- Media darling, Redi Tlhabi is just one of a new breed of women making their own way in the previously male dominated world of communication
- An author, and regular columnist in the South Africa media landscape, she is as comfortable on screen as she is behind the mike on the radio shows she has hosted and run
- In an interview with a magazine she once explained what it is that makes her and the women she holds in high esteem different from the ordinary
Badass isn’t usually a description that women are supposed to find flattering, yet in the 21st century, women are celebrating the way they strike against convention, to the point that one leading women’s magazine runs a regular feature on “Badass women”. Redi Tlhabi was only too eager to take on the title and wear it with pride when she acted as guest editor for the fashion glossy, Marie Claire South Africa.
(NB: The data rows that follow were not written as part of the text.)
Q: What does PBEsol give for the point defect V_Ni^0 in cubic NiTi2 (space group Fm-3m, no. 225) (24-atom cell)?
A: The electronic density of states near the Fermi level (within about 0.4 eV) is 1.611 states/eV per atom.

Q: What does r²SCAN+D3(BJ) give for Sb substituting for S (site 4 of 4) in NbW2MoS8 (space group P-6m2) (3.12% Sb)?
A: The electronic density of states near the Fermi level (within about 0.4 eV) is 0.158 states/eV per atom.

Task: estimate the PBE result for the point defect Hf_Ti in O3-NaTiO2 (space group R-3m, no. 166) (14.3% Hf).
Answer: electronic density of states near the Fermi level (within about 0.4 eV) 0.434 states/eV per atom

Q: What does PBEsol give for the point defect V_N^0 (site 2 of 2) in orthorhombic HfTaN2 (space group Amm2, no. 38) (36-atom cell)?
A: The electronic density of states near the Fermi level (within about 0.4 eV) is 0.332 states/eV per atom.

Task: estimate the TPSS result for the point defect Ta_Th in cubic ThSc3As4 (space group Pm-3m, no. 221) (1 in 4).
Answer: electronic density of states near the Fermi level (within about 0.4 eV) 0.292 states/eV per atom

Q: What does AM05 give for a neutral Nb vacancy (site 2 of 2) in HfTaNb2N4 (space group P3m1) (32-atom cell)?
A: The electronic density of states near the Fermi level (within about 0.4 eV) is 0.293 states/eV per atom.

Task: estimate the r2SCAN result for cubic Nb6AlGa (space group Pm-3, no. 200).
Answer: electronic density of states near the Fermi level (within about 0.4 eV) 1.190 states/eV per atom and ΔH_mix relative to Nb3Al (Pm-3n) and Nb3Ga (Pm-3n) -4.077 meV per atom

Q: What does rev-vdW-DF2 give for the point defect Sb_Se (next to 3 Cr) in trigonal CrPtSe4 (space group P-3m1, no. 164) (1 in 16)?
A: The electronic density of states near the Fermi level (within about 0.4 eV) is 0.317 states/eV per atom, the spin polarization near the Fermi level is 28.07 %, the total magnetic moment per cell is 9.594 Bohr magnetons and the max. atomic spin moment m_s is 2.811 Bohr magnetons.

Task: estimate the LDA result for the point defect V_Ge^0 (site 3 of 5) in trigonal Pb2Ge5Si5 (space group P3m1, no. 156) (36-atom cell).
Answer: electronic density of states near the Fermi level (within about 0.4 eV) 0.197 states/eV per atom

Q: What does PBEsol give for Se substituting for P (next to 6 Al) in ScAl2P3 (space group P-6m2) (1 in 12) (remark: doubtful: the average over energy may be far from the value at the Fermi level itself, and can even change the other way)?
A: The electronic density of states near the Fermi level (within about 0.4 eV) is 0.220 states/eV per atom.

Q: What does PBE give for the point defect B_i^0 in Cu3Au-type PdAu3 (32-atom cell)?
A: The electronic density of states near the Fermi level (within about 0.4 eV) is 0.315 states/eV per atom.

Q: What does PBEsol give for the point defect Sn_Sb in cubic Nb6BiSb (space group Pm-3, no. 200) (1 in 4) (remark: doubtful)?
A: The electronic density of states near the Fermi level (within about 0.4 eV) is 0.627 states/eV per atom.

Q: What does SCAN give for trigonal Zr4Al2CN (space group P-3m1, no. 164)?
A: The electronic density of states near the Fermi level (within about 0.4 eV) is 0.351 states/eV per atom.

Q: What does LDA give for K3Ba (space group Fm-3m)?
A: The electronic density of states near the Fermi level (within about 0.4 eV) is 1.159 states/eV per atom and the alloy formation energy referenced to the Im-3m phases of potassium and barium is 131.4 meV per atom.

Q: What does PBEsol give for trigonal MgGeNSb (space group P3m1, no. 156)?
A: The electronic density of states near the Fermi level (within about 0.4 eV) is 0.107 states/eV per atom.

Q: What does r2SCAN give for orthorhombic CoCuInSb (space group Pmn2_1, no. 31)?
A: The electronic density of states near the Fermi level (within about 0.4 eV) is 0.559 states/eV per atom.

Q: What does PBEsol give for the point defect V_Au^0 in trigonal Pd3AuSn2 (space group P-3m1, no. 164) (36-atom cell)?
A: The electronic density of states near the Fermi level (within about 0.4 eV) is 0.367 states/eV per atom.

Task: estimate the PBE result for fluorite-type NiSi2.
Answer: electronic density of states near the Fermi level (within about 0.4 eV) 0.270 states/eV per atom

Q: What does r2SCAN give for the point defect Si_As in cubic NiAsSe (space group P2_13, no. 198) (1 in 8)?
A: The electronic density of states near the Fermi level (within about 0.4 eV) is 0.459 states/eV per atom.

Q: What does LDA give for the point defect Vac_S^0 (site 3 of 3) in trigonal MoVS3Se (space group P3m1, no. 156) (24-atom cell)?
A: The electronic density of states near the Fermi level (within about 0.4 eV) is 0.464 states/eV per atom, the spin polarization near the Fermi level is -6.89 %, the total magnetic moment per cell is 1.155 Bohr magnetons and the max. atomic spin moment m_s is 0.330 Bohr magnetons.

Task: estimate the SCAN result for tetragonal Nb4NiSi (space group P4/mcc, no. 124).
Answer: electronic density of states near the Fermi level (within about 0.4 eV) 0.794 states/eV per atom

Task: estimate the PBE+D3(BJ) result for monoclinic Sn4S2TeSe5 (space group Pm, no. 6).
Answer: electronic density of states near the Fermi level (within about 0.4 eV) 0.165 states/eV per atom and ΔH_mix relative to Sn2SSe3 (P2/m) and Sn2STe3 (P2/m) 11.14 meV per atom

Q: What does PBEsol give for trigonal Sr4Li4AlSn3 (space group P3m1, no. 156)?
A: The electronic density of states near the Fermi level (within about 0.4 eV) is 0.308 states/eV per atom and the ΔH_mix relative to SrLiSn (P63/mmc) and SrLiAl (P63/mmc) is -6.803 meV per atom.

Task: estimate the r2SCAN result for trigonal Hf2TiNb3N6 (space group P3m1, no. 156).
Answer: electronic density of states near the Fermi level (within about 0.4 eV) 0.296 states/eV per atom

Task: estimate the PBE result for trigonal Sn7Si5 (space group P3m1, no. 156).
Answer: electronic density of states near the Fermi level (within about 0.4 eV) 0.190 states/eV per atom

Q: What does r2SCAN give for the point defect Au_Th^0 in orthorhombic ThAu (space group Cmcm, no. 63) (24-atom cell)?
A: The electronic density of states near the Fermi level (within about 0.4 eV) is 0.898 states/eV per atom.

Task: estimate the r2SCAN result for AlB2-type YB2.
Answer: electronic density of states near the Fermi level (within about 0.4 eV) 0.291 states/eV per atom

Task: estimate the LDA result for the point defect V_N^0 (site 1 of 2) in monoclinic In5AlN2Sb4 (space group Pm, no. 6) (24-atom cell).
Answer: electronic density of states near the Fermi level (within about 0.4 eV) 0.265 states/eV per atom

Task: estimate the r²SCAN+D3(BJ) result for the point defect Bi_W in hexagonal NbW2MoSe8 (space group P-6m2, no. 187) (12.5% Bi).
Answer: electronic density of states near the Fermi level (within about 0.4 eV) 0.300 states/eV per atom

Task: estimate the PBE result for triclinic NiAl7 (space group P-1, no. 2).
Answer: electronic density of states near the Fermi level (within about 0.4 eV) 0.419 states/eV per atom

Task: estimate the LDA result for triclinic HfMn3Fe3Si4Ge2 (space group P1, no. 1) (remark: not the ground state).
Answer: electronic density of states near the Fermi level (within about 0.4 eV) 0.808 states/eV per atom, spin polarization near the Fermi level -16.41 % and max. atomic spin moment m_s 1.445 Bohr magnetons

Task: estimate the LDA result for the point defect V_C^0 (site 1 of 2) in orthorhombic HfTa2C3 (space group Immm, no. 71) (30-atom cell).
Answer: electronic density of states near the Fermi level (within about 0.4 eV) 0.273 states/eV per atom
When gaseous RhBr(CO)2 (name: bromodicarbonylrhodium) is calculated with ωB97M-V without VV10//ωB97X-D3(BJ), the permanent dipole moment (PDM) is 3.17 D.
We ran one-shot HSE06 on r²SCAN+rVV10 orbitals and geometries on an isolated slab with 6 metal-atom layers built from bulk ferroelectric Pca21 Hf0.5Zr0.5O2 in the (010) orientation (1:1 replacement of O with NH on both faces, 1 per face per 27 Å² cell, Hf and Zr occupying alternate planes, polar along c) (remark: not checked against measurements; sensitive to the arrangement of H) and found that its ionization potential change ΔI compared with the bare slab (bulk valence band top to vacuum level, both faces averaged) is -0.85 eV.
We ran HSE06 on r²SCAN geometries on an O atom (bonded to 1 In and 3 Zn; 3.66 Å from the defect) at interstitial H (charge -1; as a hydroxyl; nearest metals Zn at 2.2 Å, Zn at 2.4 Å, In at 2.6 Å, In at 2.6 Å and In at 2.7 Å) in amorphous In-Zn-O with In:Zn = 1:1 (remark: such values missed their lab check; a learned potential made the glass; metals trap two of the electrons, and in HSE06 such forms are almost never as stable as charge +1; includes a lasting rearrangement of the glass) and found that its NQCC C_Q for ¹⁷O is -2.39 MHz.
We ran r2SCAN on an ordered alloy formed by replacing 1 out of every 2 Al atoms with Sc in aluminium nitride (AlN) (space group P6_3mc, #186) (wurtzite-type, uncharged AlScN2 cell in space group P3m1 with full (0001) monolayers of Sc, [0001] tensile loading with all other stresses relaxed to zero) and found that its length of the most stretched Sc–N bond at 0% tensile strain is 2.157 Å, its length of the most stretched Sc–N bond at 1% tensile strain is 2.162 Å, its length of the most stretched Sc–N bond at 2.5% tensile strain is 2.172 Å, its length of the most stretched Sc–N bond at 5% tensile strain is 2.195 Å, its length of the most stretched Sc–N bond at 7.5% tensile strain is 2.228 Å and its length of the most stretched Sc–N bond at 10% tensile strain is 2.272 Å.
We ran r²SCAN ΔSCF on r²SCAN+rVV10 geometries on a Mo atom (in F4Mo; bonded to 4 F, and to 3 O of the surface) of reacted MoF6 (split into F4Mo (on Al and O) and 2 × F (on Al)) on bare alpha-Al2O3 (0001) (surface concentration Γ = 0.73 nm⁻²) (remark: its lab check passed, but had no case like this; its calibration, in a metal, may not carry over; other products may be lower; less sure, as electrons probably drifted into a level that the hole pulls down; functionals disagree widely; less sure for a transition metal in a compound) and found that its BE(Mo 3d5/2) relative to E_vac of the surface prior to adsorption (single-line experimental calibration) is 239.28 eV.
When the gas-phase ion-pair formation e⁻ + GaMe(SiMe3) → Ga(SiMe3)⁺ + CH3⁻ + e⁻ is calculated with CCSD(T)//ωB97X-D3(BJ) (remark: not checked against measurements), the thermochemical threshold at 0 K is 8.31 eV.
When the etch step (*Si)GeHF2 + HF(g) + H2O(g) → *SiH + GeHF3(g) + H2O(g) (HF breaking the last Ge-Si back bond, with H2O as the proton's relay) on Si(111):H (1 H per top Si) (cell area 1.15 nm²) is calculated with HSE06-D3(BJ)//r²SCAN+rVV10 with a ωB97M-V cluster correction (remark: not checked against measurements), the combined adsorption energy E_ads of both molecules in the pre-reaction complex (negative if favourable) is -0.84 eV, the ΣE(isolated products) − ΣE(isolated reactants) is -0.05 eV, the energy of the adsorbed products relative to the separated reactants is -0.45 eV and the combined desorption energy of the two volatile products is 0.40 eV.
We ran PBE0-D3(BJ)/SMD//B3LYP-D4 with no outer waters on the aqueous conversion of [Co(C2H8N2)2(H2O)2]²⁺ (octahedral, quartet, ligand bound by 4 amine N) to [Co(C2H8N2)2(H2O)2]²⁺ (octahedral, doublet, ligand bound by 4 amine N) (ligand, in any protonation state: ethylenediamine) (remark: not checked against measurements) and found that its standard Gibbs energy change (ΔG°, 25 °C) is 21.8 kJ/mol.
When Si3H8(ads) → SiH3SiH2SiH2(ads) + H(ads) on Si-terminated Mo3Si(110) is calculated with RPBE//rev-vdW-DF2 (remark: it probably has a faster way to split), the energy barrier for the surface reaction from the adsorbed initial state is 0.17 eV and the E_a,app (from the gas-phase reactant) is -0.78 eV.
We ran ωB97M-V//ωB97X-D3(BJ) on the gas-phase ion-pair formation e⁻ + Zr(OMe)4(OH2) → Zr(OMe)3(OH2)⁺ + OCH3⁻ + e⁻ (remark: not checked against measurements) and found that its thermochemical threshold at 0 K is 7.90 eV.
When the reaction MoO(NH)(OH)* → Mo(NH)(OH)* + O* on Mo/N-terminated β-Mo2N(001) is calculated with rev-vdW-DF2 (remark: this method missed its lab check), the energy barrier for the surface reaction from the adsorbed initial state is 0.90 eV.
We ran r²SCAN+rVV10 on acetylacetone (enol) adsorbed on Ge(100)-(2×1), with one H on each dimer atom (molecularly adsorbed at 0.78 per nm²) (remark: not checked against measurements) and found that its adsorption energy, negative when adsorption is favourable is -0.46 eV.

Briefly.co.za gathers that Tlhabi isn’t keen to shrink into the background. She said she absolutely considers herself to be a badass woman. “That’s the only way to be in order to survive, in order to make an impact, in order to have your voice heard,” she said.
She was quick to point out that the title used to have negative connotations, but she doesn’t see it like that. “All that it means is that I’m a woman who recognises that I have a bigger purpose, I have a role to play in society, I'm aware of the historic gender discrimination, I am aware of the lack of social justice in my society, and I need to use my platform, my power, my privileges to be a voice of reason, a voice of positive influence,” she said adding that to her it isn’t about being aggressive or combative at all.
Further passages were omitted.